→ Problem to work on: According to the text on running Windows workloads in the cloud, what share of on-premises workloads is currently over-provisioned?

As you can see from this data, running on AWS gives you the best price-performance ratio for Windows workloads.

Fact check #3: What does an optimized TCO for Windows workloads in the cloud look like?

When assessing which cloud to run your Windows workloads, your comparison must go well beyond just the compute and support costs. Look at the TCO of your workloads and include everything necessary to run and support these workloads, like storage, networking, and the cost benefits of better reliability. Then, see how you can use the cloud to lower your overall TCO.

So how do you lower your costs to run Windows workloads like Windows Server and SQL Server in the cloud? Optimize those workloads for the scalability and flexibility of cloud. When companies plan cloud migrations on their own, they often use a spreadsheet inventory of their on-premises servers and try to map them, one-to-one, to new cloud-based servers. But these inventories don’t account for the capabilities of cloud-based systems.

On-premises servers are not optimized, with 84% of workloads currently over-provisioned. Many Windows and SQL Server 2008 workloads are running on older, slower server hardware. By sizing your workloads for performance and capability, not by physical servers, you can optimize your cloud migration.

Reducing the number of licenses that you use, both by server and core counts, can also drive significant cost savings. See which on-premises workloads are fault-tolerant, and then use Amazon EC2 Spot Instances to save up to 90% on your compute costs vs. On-Demand pricing.

To get the most out of moving your Windows workloads into the cloud, review and optimize each workload to take best advantage of cloud scalability and flexibility. Our customers have made the most efficient use of cloud resources by working with assessment partners like Movere or TSO Logic, which is now part of AWS.

By running detailed assessments of their environments before migration, customers can yield up to 36% savings using AWS over three years. Customer with optimized environments often find that their AWS solutions are price-competitive with Microsoft even before taking in account the AWS price-performance advantage.

In addition, you can optimize utilization with AWS Trusted Advisor. In fact, over the last couple years, we’ve used AWS Trusted Advisor to tell customers how to spend less money with us, leading to hundreds of millions of dollars in savings for our customers every year.

Why run Windows Server and SQL Server anywhere else but AWS?

For the past 10 years, many companies, such as Adobe and Salesforce, have trusted AWS to run Windows-based workloads such as Windows Server and SQL Server. Many customers tell us the reasons they choose AWS is due to TCO and reliability. Customers have been able to run their Windows workloads with lower costs and higher performance than on any other cloud. To learn more about our story and why customers trust AWS for their Windows workloads, check out Windows on AWS.

After the workloads are optimized for cloud, you can save even more money by efficiently managing your Window Server and SQL Server licenses with AWS License Manager. By the way, License Manager lets you manage on-premises and in the cloud, as well as other software like SAP, Oracle, and IBM.

→ Data records:
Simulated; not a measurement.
{"formula": "Ca3Ga2Cl8", "space_group": "C2/m", "property": "spin–orbit splittings at the band edges", "method": {"name": "r²SCAN with spin–orbit coupling", "program": "dft", "known_error": "In our tests on 11 semiconductors with no atom heavier than tellurium, r²SCAN's split-off energies were typically 5% under the measured ones (in Carrier and Wei, arXiv:cond-mat/0403409), while its gaps are usually too narrow, and its spin splittings have had only one test against measurement (Sakano et al., arXiv:1205.3005)."}, "notes": ["The bands, and so the gap, were made self-consistent with spin–orbit coupling, with no atom moved.", "The crystal has an inversion, which with time reversal keeps every level twofold, so no band's spins are split.", "Coordinates of k are in the reciprocal axes of the conventional cell.", "The remaining notes are on the crystal's structure and ground state.", "The gap of a halide in r²SCAN+rVV10 is typically 25 to 35% too narrow, by our tests."], "values": {"r²SCAN_gap_without_the_coupling_eV": 4.44, "r²SCAN_gap_with_the_coupling_eV": 4.43, "valence_top_at": "near k = (0.31, 0.03, 0.29)", "conduction_bottom_at": "zone-boundary point k = (1, 0, 0)", "valence_spin_splitting_meV": 0, "valence_spin_splitting_coefficient_α_eV_Å": 0, "conduction_spin_splitting_meV": 0, "conduction_spin_splitting_coefficient_α_eV_Å": 0}, "structure": {"cell": {"a": 14.646, "b": 8.025, "c": 6.927, "beta": 108.92}, "sites": [["Ca", "2a", 0, 0, 0], ["Ca", "4h", 0, 0.2579, 0.5], ["Ga", "4i", 0.2828, 0, 0.8502], ["Cl", "4i", 0.1043, 0, 0.4065], ["Cl", "4i", 0.3862, 0, 0.5669], ["Cl", "8j", 0.1089, 0.2386, 0.9016]], "relaxed_in": "r²SCAN+rVV10", "starting_structure": "a calculated one from the Alexandria database"}, "ground_state": {"method": "r²SCAN+rVV10", "program": "dft", "energy_above_hull_meV_per_atom": 101, "magnetic_order": "none"}, "notes_on_the_results": {"notes": ["Without the coupling, neither edge is a threefold level that lies clear of the other bands, so no split-off energy is given."]}, "run_times": {"this_property": ["r²SCAN single point (13 atoms, 30 k-points): 13 s on 4 vCPUs (Intel Xeon).", "r²SCAN single point (13 atoms, 120 k-points): 10 s on 16 vCPUs (Intel Xeon).", "r²SCAN single point with band energies, 2 runs (13 atoms, 30 k-points): 8 s (bands at 48 k-points) and 15 s (bands at 77 k-points) on 16 vCPUs (Intel Xeon).", "r²SCAN single point with band energies (13 atoms, 30 k-points, bands at 15 k-points): 17 s on 4 vCPUs (Intel Xeon).", "r²SCAN+SOC single point with band energies (13 atoms, 30 k-points, with a search for the band edges over many further k-points): 36 s on 16 vCPUs (Intel Xeon).", "Together these used 20 vCPU-minutes."]}}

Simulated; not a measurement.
{"formula": "In3Bi", "space_group": "I4/mmm", "property": "electric field gradients and quadrupole couplings", "method": {"name": "r²SCAN+rVV10", "program": "dft", "known_error": "In our tests on 74 crystals, 83 quadrupole couplings of various elements lay typically 10% from the measured ones, and within 25% four times in five, though small ones can be far off."}, "notes": ["The gradients are for atoms at rest. Vzz is the tensor's principal value of largest size. A coupling is the size of eQVzz/h, for the isotope's tabulated quadrupole moment Q (Stone, IAEA, INDC(NDS)-0833, 2021, and for Bi arXiv:2503.19488). A site's number counts its element's sites in the structure's order. The gradients are calculated with harder PAW data than usual, which can change the gradients at elements other than Bi by about a tenth.", "Spin–orbit coupling is left out, which can move the gradients at and beside In and Bi. In our tests it moved some heavy elements' by next to nothing, and Bi's in Bi₂Se₃ by over half."], "caution": "Some of these results are doubtful; see the notes after them.", "structure": {"cell": {"a": 4.908, "c": 9.187}, "sites": [["In", "2a", 0, 0, 0], ["In", "4d", 0, 0.5, 0.25], ["Bi", "2b", 0, 0, 0.5]], "relaxed_in": "r²SCAN+rVV10", "starting_structure": "a calculated one from the Alexandria database"}, "values": {"sites": {"In1": {"Vzz_1e21_V_per_m2": -3.89, "asymmetry": 0.0, "isotope": "115In", "quadrupole_coupling_size_MHz": 72.6, "highest_NQR_line_MHz": 12.1}, "In2": {"Vzz_1e21_V_per_m2": -2.4, "asymmetry": 0.0, "isotope": "115In", "quadrupole_coupling_size_MHz": 44.9, "highest_NQR_line_MHz": 7.48}, "Bi": {"Vzz_1e21_V_per_m2": 6.65, "asymmetry": 0.0, "Vzz_axis": "along c", "isotope": "209Bi", "quadrupole_coupling_size_MHz": 67.9, "highest_NQR_line_MHz": 11.3}}}, "ground_state": {"method": "r²SCAN+rVV10", "program": "dft", "energy_above_hull_meV_per_atom": 56, "magnetic_order": "none"}, "notes_on_the_results": {"notes": ["By Löwdin's projections, Bi's p orbital along the axis of Vzz holds 0.97 electrons, and the two across it 1.00 each on average. These counts move charge from anions to cations, so they compare only between sites with like neighbours, and to about 0.03 electron. In our tests an imbalance of under 0.2 electron followed the gradient poorly.", "At In1 and In2, a coarser mesh of k-points may change the gradient by up to a quarter, or by 0.04 × 10²¹ V/m² where it is small."]}, "run_times": {"this_property": ["r²SCAN+rVV10 single point with electric field gradients, 2 runs (4 atoms, 800 eV cutoff): 19 s (3,456 k-points) and 32 s (9,216 k-points) on 16 vCPUs (AMD EPYC).", "r²SCAN+rVV10 single point (4 atoms, 2,025 k-points): 21 s on 4 vCPUs (AMD EPYC).", "Together these used 15 vCPU-minutes."]}}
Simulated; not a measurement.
{"formula": "Li2AlO(BO3)", "space_group": "P2_1/c", "property": "band gap under pressure", "method": {"name": "r²SCAN, from cells of slightly less and more volume with the shape and atoms relaxed, at 0 K", "program": "dft", "known_error": "In our tests of r²SCAN on nine mostly stiff crystals without moments, the gap's dE/d ln V was on average 1.0 eV from the measured one and its dE/dP 7 meV per GPa, though a soft crystal's error per GPa can be many times that."}, "notes": ["The remaining notes are on the crystal's structure and ground state.", "The gap in r²SCAN is typically 20 to 30% too narrow, by our tests."], "values": {"gap_slope_with_pressure_meV_per_GPa": 83.7, "gap_slope_with_log_volume_eV": -5.29, "least_direct_gap_slope_with_log_volume_eV": -4.97, "hydrostatic_bulk_modulus_GPa": 63.2}, "structure": {"cell": {"a": 6.282, "b": 5.049, "c": 10.27, "beta": 95.79}, "sites": [["Li", "4e", 0.1061, 0.1368, 0.2882], ["Li", "4e", 0.2257, 0.1714, 0.5721], ["Al", "4e", 0.4988, 0.6489, 0.658], ["B", "4e", 0.2013, 0.6773, 0.4409], ["O", "4e", 0.0505, 0.7022, 0.8598], ["O", "4e", 0.2642, 0.087, 0.9206], ["O", "4e", 0.3026, 0.6942, 0.0495], ["O", "4e", 0.3992, 0.1441, 0.2157]], "relaxed_in": "r²SCAN", "starting_structure": "a measured one from the Crystallography Open Database"}, "ground_state": {"method": "r²SCAN", "program": "dft", "energy_above_hull_meV_per_atom": 13, "band_gap_eV": 5.67, "magnetic_order": "none"}, "notes_on_the_results": {"notes": ["With 2% less and more volume (steps of 0.02 in ln V), and the shape and atoms relaxed, the pressure changes by +1.24 and −1.29 GPa, which is a bulk modulus of 63.2 GPa. Each 1% of volume changes a by 0.73%, b by 0.02% and c by 0.32%, and the angles too.", "The r²SCAN gap changes by +108 meV when squeezed and by −103 meV when stretched, so dE/d ln V is −5.29 eV and dE/dP is 83.7 meV per GPa.", "The least direct gap changes by +100 meV when squeezed and by −99 meV when stretched, so its dE/d ln V is −4.97 eV and its dE/dP is 78.7 meV per GPa."]}, "run_times": {"this_property": ["r²SCAN relaxation in a fixed cell, 9 runs (32 atoms, 120 k-points): from 19 s to 42 s (both of those: 5 steps) on 16 vCPUs (AMD EPYC), summing to 4.0 min.", "r²SCAN single point with band energies, 3 runs (32 atoms): from 7 s to 10 s (both of those: 32 k-points, bands at 55 k-points) on 16 vCPUs (AMD EPYC), summing to 27 s.", "Together these used 72 vCPU-minutes."]}}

→ Output for this exercise: 84% of workloads